As the film opens, the titular “father”, Kikutaro Higure (Eiji Bando), is launching a failed bid for political office in his beloved Kagoshima (his major policy is putting a giant umbrella on a local volcano to deal with the ash problem) while his son, the narrator Daijiro (Makoto Nonomura), is only four. Disappointed by his failure, Kikutaro moves the family to Kumamoto where he becomes a househusband while his long-suffering wife, Yae (Kiwako Taichi), runs a small bar. Daijiro is now six and is facing the first of many family crises because his mum has had enough and has asked for a divorce. The last straw was Kikutaro raiding her savings without permission to pour into another harebrained scheme to put on an all female pro-wrestling show. A late in the game plea from Daijiro’s sensible grandma (Kin Sugai) encourages the couple to try again, moving to Osaka and then to Tokyo but apparently taking all their problems with them. 

If she had to choose, Daijiro’s grandma would pick her daughter-in-law Yae over her son any day. “What a mistake I made giving birth to a son like that” she laments, “I’m beyond regret, I’m angry”. Kikutaro certainly is an exasperating sort of man, careering from one get rich quick scheme to another but never really taking anything seriously enough to see it through. Grandma assumes he’ll want her to help him repair his marriage (not least because he can’t support himself and is dependent on Yae to look after him) but he appears not to care at all, simply stating that he can always “find a replacement” for a wife but Daijiro is irreplaceable. If it were not for that comment, you could perhaps make a case for Kikutaro as an early example of the new man prepared take on child care duties in a strongly patriarchal society where he is the only dad attending parent and teacher meetings, but predictably Kikutaro is mostly doing it because he’s lazy. Taken out on a walk so grandma and Kikutaro can talk, Daijuro goes “missing” leaving Yae convinced he’s been abuducted but it turns out he got distracted by some pachinko balls and stopped to pick them up because that’s obviously what his dad has him doing while he’s supposed to be looking after him. 

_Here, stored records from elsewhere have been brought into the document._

Relaxed structures: amorphous Ge16Se54S30

A learned potential made each cell by melting and quenching, and DFT then relaxed it at 0 K.

A cell of the glass, with its volume free (16 Ge, 30 S and 54 Se atoms), relaxed in r2SCAN+rVV10:
100
Lattice="14.4876 0 0 0 14.4876 0 0 0 14.4876" pbc="T T T"
Se 12.965 6.407 0.044
Se 7.792 13.194 0.184
S 6.397 2.681 0.538
Ge 4.31 1.772 0.654
S 13.004 11.173 0.705
S 0.014 4.991 0.84
Se 1.936 11.686 0.824
Se 1.385 8.425 1.106
Se 10.851 10.981 1.09
Se 6.24 4.681 1.419
Se 7.532 11.245 1.447
S 13.055 1.99 1.464
S 9.601 3.731 1.637
Se 4.837 14.119 1.666
Ge 12.682 14.311 1.879
Se 2.874 3.086 1.978
S 2.644 10.023 2.017
Ge 11.075 2.268 2.47
Se 10.372 14.485 2.481
S 10.653 8.096 2.786
Se 3.009 13.985 3.132
Se 4.827 7.433 3.342
Se 6.801 12.107 3.597
Ge 9.719 4.653 3.667
Ge 3.383 1.739 3.849
Ge 6.09 4.148 3.76
S 9.374 6.877 3.8
Se 14.028 13.716 3.757
S 13.677 9.828 4.229
S 10.778 11.524 4.318
Se 5.693 1.919 4.386
S 11.362 3.321 4.432
S 0.484 3.309 4.453
Ge 11.499 9.373 4.469
Se 4.418 5.534 4.685
Se 7.258 10.188 4.804
Ge 12.937 11.89 4.793
Se 5.126 9.146 4.921
S 7.914 4.52 5.014
S 1.629 7.169 4.96
Se 12.697 6.111 5.196
S 1.941 2.306 5.499
Ge 0.426 5.319 5.458
Se 8.845 1.84 5.974
Se 10.027 14.299 6.238
Se 10.68 8.772 6.608
S 4.007 14.412 6.733
Se 6.032 13.602 7.025
Ge 1.488 7.31 7.193
Ge 12.45 7.331 7.203
Se 13.12 12.076 7.164
Se 7.417 6.925 7.266
Se 1.007 11.887 7.253
Ge 7.207 1.161 7.567
S 1.032 5.135 7.594
S 10.337 4.846 7.725
S 5.637 2.722 8.032
Se 14.228 8.639 8.04
S 3.395 7.958 8.168
S 7.759 8.8 8.317
S 8.452 5.245 8.368
Se 10.066 11.928 8.555
Ge 10.259 14.31 8.595
S 11.692 5.95 8.819
Ge 3.481 0.329 8.877
S 1.316 0.885 8.91
Se 12.133 1.253 8.921
Ge 1.151 13.143 9.255
Se 8.368 0.794 9.627
S 4.889 1.872 9.745
Se 6.006 9.136 9.701
S 2.691 7.539 10.042
Se 3.379 12.748 10.04
Se 3.022 5.321 10.278
S 12.095 9.797 10.302
S 10.563 11.082 10.561
Se 13.897 12.864 10.847
S 12.427 1.512 11.132
Se 7.83 5.895 11.215
Se 7.22 12.242 11.2
Se 13.964 10.617 11.388
Se 7.614 3.6 11.528
Se 14.442 5.316 11.554
Se 6.998 9.89 11.647
Se 4.427 5.089 12.084
Se 10.598 1.097 12.241
Se 12.354 5.128 12.68
Se 9.454 3.04 12.917
Se 3.323 1.487 12.958
Se 6.071 13.118 13.033
Se 10.463 8.162 13.119
Se 2.353 10.859 13.08
Se 7.037 6.83 13.238
Se 1.09 1.961 13.389
Ge 1.094 4.373 13.427
Se 9.851 10.39 13.52
Se 2.547 8.539 13.573
S 3.082 5.317 13.859
Se 13.224 13.212 14.35
Se 9.046 6.887 14.472

A cell of the glass, with its volume free (16 Ge, 30 S and 54 Se atoms), relaxed in r2SCAN+rVV10:
100
Lattice="14.4335 0 0 0 14.4335 0 0 0 14.4335" pbc="T T T"
Ge 12.66 4.114 0.162
S 5.588 5.707 0.332
Se 3.723 4.38 0.399
Se 7.724 2.737 0.521
Se 2.694 9.422 0.473
Ge 10.365 9.488 0.92
Se 8.485 12.575 0.926
Se 6 1.246 1.001
Se 8.192 10.328 1.409
Se 2.143 5.593 1.574
Se 4.645 8.759 1.594
Ge 13.719 9.994 1.594
S 10.384 7.403 1.758
S 11.718 10.941 1.896
Se 13.892 7.689 2.15
Se 12.224 0.511 2.301
Se 9.855 0.901 2.376
S 12.637 4.525 2.367
S 5.274 12.009 2.534
Se 4.704 2.148 2.775
Se 7.456 5.099 2.843
S 8.94 13.482 2.968
Se 0.998 2.153 3.191
Ge 13.086 2.524 3.247
Se 3.686 13.349 3.285
Se 0.599 10.949 3.351
Se 4.765 10.076 3.521
S 2.399 5.207 3.758
S 6.803 6.984 3.791
Se 10.484 7.737 3.931
S 4.911 0.512 4.219
Ge 12.881 8.078 4.231
Se 9.084 4.152 4.332
Se 0.825 0.252 4.561
Se 3.328 6.983 4.67
Se 13.402 10.343 4.945
Se 8.132 2.154 5.003
S 5.396 6.44 5.19
Se 12.393 2.812 5.487
Se 7.492 11.027 5.602
S 13.5 6.595 5.837
Ge 13.692 0.97 6.216
S 12.546 13.47 6.344
Se 2.3 11.795 6.473
Se 5.976 12.561 6.561
S 0.493 7.658 6.835
S 9.333 11.3 6.819
Se 7.243 2.935 7.114
S 10.555 7.852 7.219
Se 4.345 10.953 7.23
Se 3.526 0.994 7.319
Se 6.721 8.124 7.664
Se 4.632 4.987 8.001
Se 13.859 9.251 7.966
S 7.151 0.965 8.111
S 0.046 1.69 8.152
S 1.269 12.49 8.284
Se 10.083 4.017 8.36
S 3.164 8.297 8.445
Ge 8.875 8.546 8.519
Se 12.055 13.234 8.456
Se 9.924 14.275 8.499
Ge 1.704 0.247 8.639
Se 6.548 6.003 8.838
S 8.959 10.79 8.753
Ge 5.107 0.99 9.073
S 11.964 4.937 9.11
Ge 11.33 7.068 9.178
Se 0.916 5.244 9.258
Ge 3.064 6.224 9.331
Se 13.158 8.346 10.015
S 5.017 13.483 10.192
Se 8.961 3.379 10.315
Ge 10.068 1.268 10.424
S 9.419 7.394 10.358
Se 4.659 2.878 10.459
Ge 3.938 8.858 10.452
Se 6.084 9.85 10.613
Se 12.389 1.629 10.814
Se 1.544 0.424 11.004
Se 2.433 10.501 11.257
Se 1.067 4.259 11.382
Se 3.813 6.733 11.535
Ge 3.711 14.295 11.825
S 9.087 0.085 12.097
S 10.59 13.133 12.164
Se 4.837 1.809 12.565
Se 0.706 6.07 12.833
Se 5.892 9.881 12.972
S 12.417 10.651 13.014
Ge 12.235 1.583 13.149
S 10.97 9.223 13.161
Ge 3.69 10.803 13.215
Se 12.837 6.08 13.285
Se 6.813 4.427 13.51
S 14.186 9.988 13.803
Se 3.551 13.09 13.855
Se 11.841 13.804 13.905
S 14.108 2.504 14.015
S 10.775 3.079 13.995

A cell of the glass, with its volume free (16 Ge, 30 S and 54 Se atoms), relaxed in r2SCAN+rVV10:
100
Lattice="14.4667 0 0 0 14.4667 0 0 0 14.4667" pbc="T T T"
Se 12.558 11.115 0.116
Ge 10.798 12.719 0.051
Se 5.908 14.056 0.167
S 8.779 11.801 0.287
Se 0.485 5.019 0.535
Se 3.944 0.859 0.749
Se 9.791 2.911 0.909
S 8.46 6.118 1.212
Se 11.199 14.276 1.829
Se 5.897 3.704 1.979
Se 1.373 3.392 2.067
S 10.285 9.114 2.125
Se 6.439 10.017 2.142
Se 12.037 10.414 2.311
Ge 8.707 10.739 2.253
Ge 9.69 4.7 2.47
Se 4.75 1.746 2.721
Se 11.867 5.576 2.725
Se 9.066 14.177 2.786
S 3.246 6.383 2.95
Se 0.113 7.679 3.328
Ge 4.976 5.123 3.642
Se 14.461 0.234 3.819
S 5.523 13.072 3.763
Se 6.457 6.95 3.948
S 0.59 3.922 4.024
Se 9.158 12.22 4.067
Ge 5.663 10.876 4.207
Ge 1.508 5.969 4.277
Se 8.819 3.926 4.533
S 3.481 10.261 4.454
S 1.97 0.044 4.878
Ge 11.547 6.482 4.895
S 9.634 7.634 5.177
Se 13.242 8.124 5.194
Ge 8.097 6.022 5.342
Se 11.345 1.608 5.439
Se 4.616 3.854 5.626
S 5.326 14.075 5.621
S 3.609 8.639 5.684
Ge 13.109 0.015 5.78
Se 7.02 9.907 5.899
S 14.427 11.488 5.948
Se 9.355 0.515 6.026
Se 12.385 12.239 6.216
S 1.789 1.408 6.336
S 11.521 4.855 6.468
Se 1.696 6.257 6.639
Se 5.023 5.693 7.03
Se 4.894 12.573 7.129
S 0.434 4.535 7.248
Se 7.31 5.533 7.543
Se 7.031 11.695 7.504
Se 0.133 0.577 7.607
S 3.658 9.262 7.647
Se 11.611 9.147 7.717
Se 1.04 11.704 7.911
Se 13.024 5.425 7.964
Ge 9.442 0.867 8.378
Se 1.572 9.447 8.366
Se 9.406 8.965 8.561
S 4.581 1.119 8.899
S 3.293 3.829 9.103
Se 11.416 14.275 9.208
Se 9.785 3.047 9.279
S 12.884 8.711 9.458
S 7.715 14.305 9.494
S 3.074 1.857 9.939
Se 9.334 10.862 9.94
S 2.034 5.11 10.015
Se 6.451 1.432 10.246
S 5.312 6.374 10.577
Se 12.88 10.579 10.647
Ge 11.163 1.679 10.662
Se 9.722 6.345 10.906
Se 5.227 9.923 11.031
Se 2.259 12.096 11.028
Se 0.616 13.801 11.058
S 13.216 2.435 11.283
S 3.996 13.367 11.516
Ge 3.391 5.899 11.637
Se 10.799 10.293 11.722
S 8.45 7.774 11.971
Se 10.437 13.356 12.234
Se 2.194 7.847 12.327
Se 6.729 11.14 12.349
S 9.951 1.069 12.446
Ge 6.637 6.51 12.366
Se 10.876 5.292 12.677
S 7.208 4.366 12.751
Ge 4.151 9.004 12.958
S 1.043 0.143 13.099
S 13.059 2.501 13.293
Se 1.435 3.74 13.317
Se 3.736 4.276 13.318
Ge 4.925 12.363 13.313
Ge 9.008 4.693 14.021
Se 13.589 0.438 14.057
Se 5.615 7.589 14.216
Se 3.456 10.798 14.36

A cell of the glass, with its volume free (16 Ge, 30 S and 54 Se atoms), relaxed in r2SCAN+rVV10:
100
Lattice="14.4064 0 0 0 14.4064 0 0 0 14.4064" pbc="T T T"
S 7.94 9.448 0.181
Se 5.409 13.857 0.249
S 0.464 12.484 0.281
Se 11.166 11.041 0.393
Se 8.805 4.978 0.625
S 6.802 5.936 0.615
Ge 2.575 11.788 0.82
Se 2.611 4.742 1.132
Se 2.484 9.42 1.229
Se 7.112 2.038 1.436
Se 4.786 9.182 1.699
Se 6.719 12.645 1.783
Se 0.062 14.004 1.798
Se 10.705 2.268 1.853
Se 8.968 0.691 2.039
Se 14.074 7.254 2.025
S 14.266 3.108 2.058
S 11.551 9.998 2.31
Se 13.714 9.56 2.381
S 1.835 3.193 2.504
S 2.977 12.886 2.73
Se 5.595 2.073 3.221
S 10.874 5.853 3.184
Ge 5.006 12.195 3.389
Se 13.895 12.794 3.732
Se 11.571 13.145 3.708
Se 5.236 5.772 3.768
Se 5.048 9.869 3.926
Se 14.124 6.599 4.25
Se 9.322 7.145 4.255
S 12.335 5.208 4.356
Se 6.136 3.825 4.694
Se 3.06 5.979 4.677
Se 11.528 0.815 4.777
Se 9.751 3.509 5.311
S 5.025 13.402 5.291
Se 7.137 13.585 5.832
Ge 9.204 5.69 6.125
S 3.093 7.64 6.07
Se 12.35 11.125 6.53
Se 10.432 0.16 6.804
Se 0.225 10.745 6.885
Se 1.773 14.398 6.891
S 7.18 5.755 7.09
Se 0.344 3.321 7.328
Se 7.352 11.683 7.286
Ge 9.885 2.39 7.385
S 14.389 5.467 7.385
Se 10.83 6.747 7.463
Se 4.04 10.572 7.608
S 2.544 3.333 7.828
Se 3.732 6.735 8.038
Ge 0.699 12.7 8.183
Se 7.778 2.15 8.38
S 5.549 11.932 8.496
Se 11.256 10.631 8.556
Ge 2.571 1.269 8.722
S 11.5 3.15 8.744
S 13.294 13.875 8.696
Ge 7.444 4.423 8.899
Ge 4.581 8.714 9.031
S 4.75 0.854 9.052
Ge 10.835 5.229 9.258
Se 6.954 8.589 9.261
S 0.691 8.217 9.377
Ge 14.402 6.059 9.559
Ge 11.776 12.654 9.769
Se 5.263 4.395 9.861
S 2.145 12.357 9.907
S 10.057 14.08 9.932
S 8.893 5.268 10.375
Se 1.317 1.431 10.716
Se 5.145 2.205 10.745
Se 1.661 4.916 10.82
Se 12.355 6.161 10.807
Se 13.349 10.126 10.898
S 3.905 8.871 11.169
Ge 7.514 9.812 11.227
Ge 1.725 8.375 11.349
Se 9.822 9.291 11.337
Se 7.114 12.195 11.352
Se 1.252 13.547 11.481
S 12.347 11.931 11.791
Ge 9.794 14.301 12.146
Se 8.945 2.074 12.603
Se 1.257 6.415 12.593
Se 0.594 9.985 12.664
S 8.558 12.614 12.985
Se 6.58 8.623 13.065
S 5.991 5.346 13.243
S 11.685 0.047 13.341
Se 12.687 3.678 13.346
S 9.991 5.982 13.459
S 5.347 3.425 13.637
Se 4.248 12.141 13.568
Se 3.134 3.424 13.665
Ge 10 9.267 13.701
Ge 10.953 2.095 13.891
Se 14.3 2.333 14.326
S 11.179 7.435 14.274

A cell of the glass, with its volume free (16 Ge, 30 S and 54 Se atoms), relaxed in r2SCAN+rVV10:
100
Lattice="14.521 0 0 0 14.521 0 0 0 14.521" pbc="T T T"
Se 10.929 4.3 0.181
Se 13.695 1.923 0.301
Se 9.763 13.471 0.321
Ge 1.427 7.287 0.504
Se 1.412 1.378 0.743
Se 7.604 6.516 0.79
Se 9.654 9.914 0.753
S 2.769 12.294 0.872
Se 3.341 8.599 0.973
S 11.966 13.399 0.954
Se 13.177 9.625 1.109
S 0.737 12.25 1.059
Se 6.046 13.723 1.187
Se 4.714 1.255 1.47
Se 9.897 2.622 1.456
S 8.925 11.946 1.562
Se 7.559 2.801 1.709
S 11.274 5.938 1.7
S 0.267 10.545 2.186
S 0.401 6.645 2.4
S 3.984 4.834 2.618
S 1.292 0.482 2.801
Se 6.903 7.343 2.889
S 12.246 4.997 3.206
Ge 5.849 5.388 3.744
Se 11.523 11.656 3.743
Se 9.224 0.45 3.882
Se 7.242 3.476 3.965
S 2.154 1.765 4.088
Se 0.751 3.502 4.19
Se 1.551 7.217 4.174
S 11.735 8.172 4.174
Ge 2.533 5.052 4.32
Se 2.773 11.747 4.284
Se 12.693 0.275 4.484
Se 5.529 14.426 4.651
Se 10.725 4.593 4.771
Se 10.393 9.951 4.752
Se 6.563 10.772 4.815
S 10.842 1.107 5.277
Se 13.066 12.63 5.322
Ge 4.816 12.269 5.396
Ge 7.726 14.108 5.52
Ge 10.809 6.796 5.644
Se 8.5 7.353 5.932
Se 5.348 6.099 5.976
Se 1.855 10.432 6.004
Se 8.047 11.855 6.277
Se 3.586 4.586 6.376
Se 1.144 14.11 6.738
Se 7.892 0.865 7.513
S 11.896 6.974 7.581
Ge 2.183 12.162 7.589
Se 8.56 8.999 7.673
Se 4.531 12.458 7.773
S 1.058 2.813 7.903
Se 8.574 5.038 7.986
S 11.908 3.28 8.218
S 9.834 0.056 8.257
Ge 10.896 5.259 8.58
Ge 0.839 0.754 8.786
S 6.726 8.777 8.797
S 0.505 6.165 8.901
S 11.576 10.925 9.119
S 8.398 3.349 9.444
S 1.129 11.436 9.405
S 9.661 11.327 9.52
Se 13.215 0.179 9.649
Ge 0.965 4.129 9.689
Se 9.56 13.499 10.137
Se 2.758 0.608 10.214
Ge 12.442 2.368 10.199
S 2.982 4.37 10.675
S 10.911 5.739 10.751
Se 4.724 11.271 10.765
Se 0.423 7.157 10.876
Se 7.533 8.422 10.861
Se 12.432 10.032 11.077
Ge 9.541 4.046 11.217
Ge 2.444 11.824 11.169
Se 14.113 3.455 11.466
S 3.909 7.855 11.466
Se 10.72 2.071 11.838
Ge 2.442 6.217 11.797
Se 6.073 4.814 11.936
Ge 5.936 7.156 12.086
Se 2.036 13.969 12.091
S 11.489 11.283 12.542
S 1.513 10.35 12.562
Se 9.506 10.267 13.012
Se 5.264 10.844 13.049
Se 8.153 4.648 13.06
Se 6.966 1.548 13.255
Se 6.376 13.762 13.415
Se 4.737 2.114 13.843
Se 12.927 14.438 13.821
S 2.093 5.472 13.877
Se 14.018 8.105 13.919
S 6.812 8.093 13.966
Ge 3.12 10.477 14.07

A cell of the glass, with its volume free (16 Ge, 30 S and 54 Se atoms), relaxed in r2SCAN+rVV10:
100
Lattice="14.255 0 0 0 14.255 0 0 0 14.255" pbc="T T T"
Se 2.991 5.849 0.451
S 13.827 12.128 0.45
S 8.898 0.879 0.695
Se 7.58 10.677 0.652
Se 13.289 5.797 0.793
Se 11.299 9.275 1.163
Se 9.147 2.794 1.609
Ge 1.115 5.12 1.734
Ge 13.119 2.575 1.763
S 1.097 2.874 1.763
Se 0.885 8.961 1.788
Ge 9.065 9.395 1.998
Se 4.686 5.812 2.114
Se 4.966 9.352 2.247
Ge 0.435 11.244 2.31
Se 9.489 13.521 2.267
Se 8.071 7.263 2.432
Se 12.115 4.624 2.477
Se 7.181 3.076 2.964
Se 2.523 12.117 2.975
S 5.418 13.818 3.043
Se 1.849 0.101 3.065
Se 12.859 0.672 3.222
S 4.247 7.516 3.358
Ge 11.809 9.691 3.452
S 9.839 6.661 3.583
Se 10.576 0.509 3.85
Ge 0.593 8.006 3.937
Se 6.684 12.219 3.876
Se 1.255 5.725 4.023
Se 9.636 10.38 4.122
Se 13.16 11.501 4.089
S 12.662 7.843 4.435
Se 5.179 10.508 4.354
Se 4.507 2.835 4.524
Ge 5.113 0.594 5.021
Se 10.447 3.428 5.057
Ge 8.038 3.499 5.159
Ge 1.66 0.278 5.449
Se 1.872 9.216 5.546
S 1.06 2.443 5.77
S 7.258 5.511 5.772
Ge 9.263 6.487 5.776
Se 7.379 9.184 6.027
Se 7.206 0.299 6.172
Ge 3.06 3.2 6.394
S 3.598 13.872 6.36
S 10.729 5.003 6.595
Se 0.008 13.45 6.773
S 7.302 2.356 6.947
S 3.01 5.356 6.983
Se 13.354 6.915 7.264
Se 9.221 8.296 7.27
S 5.615 8.556 7.257
Ge 0.675 8.682 7.527
Se 4.614 10.462 7.655
S 11.435 1.279 7.759
S 1.142 11.97 8.028
S 3.744 2.367 8.342
S 13.966 10.563 8.354
Se 9.85 12.27 8.482
S 12.419 2.797 8.757
Ge 3.857 4.55 8.911
S 2.26 8.099 9.036
Se 0.28 2.332 9.178
Se 6.115 5.203 9.263
Ge 11.034 14.118 9.428
Se 13.283 6.147 9.504
Se 5.667 11.372 9.543
Se 11.009 8.743 9.971
S 9.454 3.91 10.111
S 12.946 13.202 10.152
Se 5.72 0.768 10.346
Ge 1.199 6.618 10.319
Ge 10.305 10.981 10.426
S 3.708 0.043 10.938
S 8.748 2.125 10.882
Se 2.653 4.852 10.934
Se 4.877 9.913 11.22
S 10.279 0.86 11.322
S 0.374 1.694 11.288
S 6.152 4.567 11.378
S 10.566 4.874 11.511
S 8.386 11.187 11.604
Se 2.7 10.531 11.665
Se 11.989 12.054 11.782
Se 11.662 8.397 12.194
Se 13.899 9.135 12.247
Se 6.595 14.055 12.313
S 0.816 7.283 12.44
Se 8.077 7.329 12.507
Se 3.293 1.323 12.641
Se 13.993 3.388 12.582
Se 5.929 6.336 12.631
Se 9.388 5.537 13.266
Se 9.127 11.875 13.585
Se 5.442 1.115 13.839
Se 12.328 2.216 13.783
Se 2.991 11.686 13.758
Se 1.317 13.278 13.835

Nevertheless, Kikutaro ends up sending Daijiro back to Kagoshima to live with grandma until the couple eventually reunite and take him back to live with them in Tokyo. That doesn’t last long either, and while his mother lands on her feet and works hard to make a life for them running a Spanish restaurant, Kikutaro bounces around trying out a host of other harebrained schemes until fetching up asking for money to launch a singing career for his new friend from Brazil, a Japanese-speaking black American man whom he treats in an entirely questionable way (the film is very of its time in terms of its racial politics), essentially selling the incongruity of a foreigner singing the Japanese songbook but later beating him when he somehow “insults” Kikutaro’s favourite ode to Kagoshima simply by performing it. 

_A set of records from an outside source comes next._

Bi 8.132 4.141 16.286
Bi 4.041 8.221 16.275
Sc 8.126 8.228 16.324
Sc 4.031 12.313 16.286
Bi 8.111 12.313 16.286
O 2.007 7.839 16.465
O 0.31 10.273 16.549
O 3.653 10.252 16.54
O 1.987 16.018 16.484
O 0.286 2.089 16.552
O 3.757 2.088 16.632
O 6.091 3.958 16.698
O 6.074 12.024 16.689
Sr 6.109 1.966 18.221
Sr 6.091 14.236 18.151
O 0.307 4.432 18.327
O 3.679 4.433 18.346
Sr 6.147 6.167 18.271
O 4.291 7.931 18.318
Sr 6.149 10.052 18.318
O 0.28 12.6 18.333
O 3.707 12.631 18.332
O 7.812 16.109 18.348
O 7.914 8.014 18.362
O 2.03 4.212 7.73
O 1.993 12.303 7.757
O 7.948 6.16 7.927
O 4.233 14.336 7.858
O 6.108 0.258 8.038
O 4.229 6.177 7.993
O 6.081 8.432 7.988
O 7.934 14.341 7.998
Bi 0.037 4.127 8.146
Bi 4.075 0.004 8.177
Sc 8.137 0.006 8.223
Sc 3.986 4.113 8.181
Bi 4.06 8.196 8.219
Sc 8.108 8.164 8.179
Bi -0.007 12.317 8.155
Sc 3.968 12.37 8.173
O 0.121 2.079 8.414
O 6.117 3.97 8.386
O 2.011 8.119 8.447
O 0.06 10.242 8.385
O 6.083 12.191 8.421
O 1.987 16.265 8.408
O 3.938 2.062 8.473
O 3.947 10.242 8.469
Sr 6.124 6.041 9.92
Sr 6.105 10.183 9.982
Sr 6.126 14.339 10.042
Sr 6.161 1.921 10.062
O 3.753 4.411 10.139
Sr 1.987 10.394 10.125
O 3.68 12.555 10.148
Sr 1.963 2.064 10.239
O 0.313 4.386 10.164
Sr 2.044 6.275 10.248
O 7.858 7.901 10.156
O 0.296 12.522 10.171
O 4.234 16.027 10.184
O 7.921 16.172 10.194
O 4.416 7.828 10.262
Sr 1.917 14.525 10.338
O 2.072 8.443 11.727
O 4.401 10.189 11.845
O 4.345 2.095 11.865
O 7.828 10.223 11.891
Sr 1.995 2.309 18.374
Sr 1.988 14.461 18.444
O 4.413 16.11 18.382
Sr 1.941 6.374 18.532
Sr 1.94 10.326 18.452
O 2.083 0.426 20.046
O 4.466 2.044 20.145
O 7.795 2.076 20.145
O 6.063 4.483 20.118
O 4.385 10.308 20.142
O 6.084 12.73 20.125
O 1.943 8.462 20.202
O 7.862 10.23 20.189
Bi 8.101 0.042 20.395
Pd 4.059 0.071 20.393
Bi 4.022 4.167 20.394
Pt 8.087 8.224 20.391
Bi 4.048 12.346 20.368
Sc 8.121 12.266 20.433
Sc 8.138 4.167 20.456
Sc 4.058 8.253 20.477
O 3.586 14.464 20.531
O 1.996 3.741 20.563
O 0.19 6.233 20.61
O 6.098 7.994 20.618
O 2.015 11.991 20.602
O 3.718 6.198 20.682
O 0.281 14.366 20.665
O 5.983 16.093 20.876
Sr 6.249 6.031 22.141
Sr 6.177 10.136 22.147
Sr 6.092 2.116 22.154
Sr 1.844 10.142 22.206
Sr 2.063 2.043 22.254
Sr 1.946 6.647 22.286
Sr 6.2 14.02 22.264
Sr 2.081 14.578 22.323
O 0.288 0.241 22.44
O 3.728 0.23 22.368
O 4.281 3.877 22.427
O 7.765 3.992 22.404
O 0.061 8.385 22.431
O 3.692 8.497 22.443
O 7.779 12.109 22.418
O 4.302 12.369 22.422

A (1-10) slab (14 Bi, 96 O, 2 Pd, 2 Pt, 14 Sc and 32 Sr atoms), relaxed in r2SCAN with the first 76 atoms held:
160
Lattice="8.1605 0 0 -0.042 16.344 0 0 0 30.3818" pbc="T T F"
O 4.347 6.194 11.893
O 7.818 6.193 11.973
O 6.076 8.608 12.041
O 4.41 14.374 11.985
O 7.752 14.353 11.976
O 6.097 0.443 12.059
Bi 4.063 0.061 12.25
Sc 8.139 0.054 12.201
Sc 4.052 4.141 12.239
Bi 8.132 4.141 12.239
Bi 4.041 8.221 12.228
Sc 4.031 12.313 12.239
Bi 8.111 12.313 12.239
Sc 8.126 8.228 12.277
O 2.007 7.839 12.418
O 1.987 16.018 12.436
O 0.286 2.089 12.504
O 0.31 10.273 12.502
O 3.653 10.252 12.493
O 3.757 2.088 12.584
O 6.074 12.024 12.642
O 6.091 3.958 12.65
Sr 6.091 14.236 14.103
Sr 6.109 1.966 14.174
Sr 6.147 6.167 14.223
O 0.307 4.432 14.279
O 3.679 4.433 14.298
O 4.291 7.931 14.27
O 7.914 8.014 14.314
Sr 6.149 10.052 14.27
O 0.28 12.6 14.286
O 3.707 12.631 14.285
O 7.812 16.109 14.3
Sr 2.004 2.3 14.369
Sr 1.941 10.33 14.448
Sr 2.004 14.471 14.44
O 4.385 16.043 14.364
Sr 1.939 6.375 14.508
O 2.085 0.311 15.874
O 4.4 2.05 15.983
O 7.845 2.102 16.027
O 4.31 10.295 16.003
O 6.065 4.456 16.067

The teenage Daijiro describes his dad as a “problem parent”, but like the rest of his family finds it extremely difficult to abandon him despite the fact that being a relative of Kikutaro seems to be completely exhausting. We even see him kick off at his sister-in-law’s funeral about wanting more money and not being respected as the eldest son. Yae constantly asks for a divorce and gets countless other offers from better men but never officially separates from Kikutaro who, despite his earlier protestations, always comes back to her (but only when he wants something). Daijiro begins to feel sorry for his father who seems to be moving further and further away from his beloved Kagoshima after vowing to return only once he’d become a success. He thinks he sees him at the iconic Ohara festival where grandma is cheerfully participating in the traditional song and dance parade, calling out but as usual receiving no reply. Kikutaro is a failure of a father, but perhaps in the new context of the bubble economy it no longer matters quite as much as might have done before. Daijiro at least seems to have rejected his example, but like everyone else chooses to forgive him as a loveable rogue rather than a deadbeat dad while secretly longing for his return.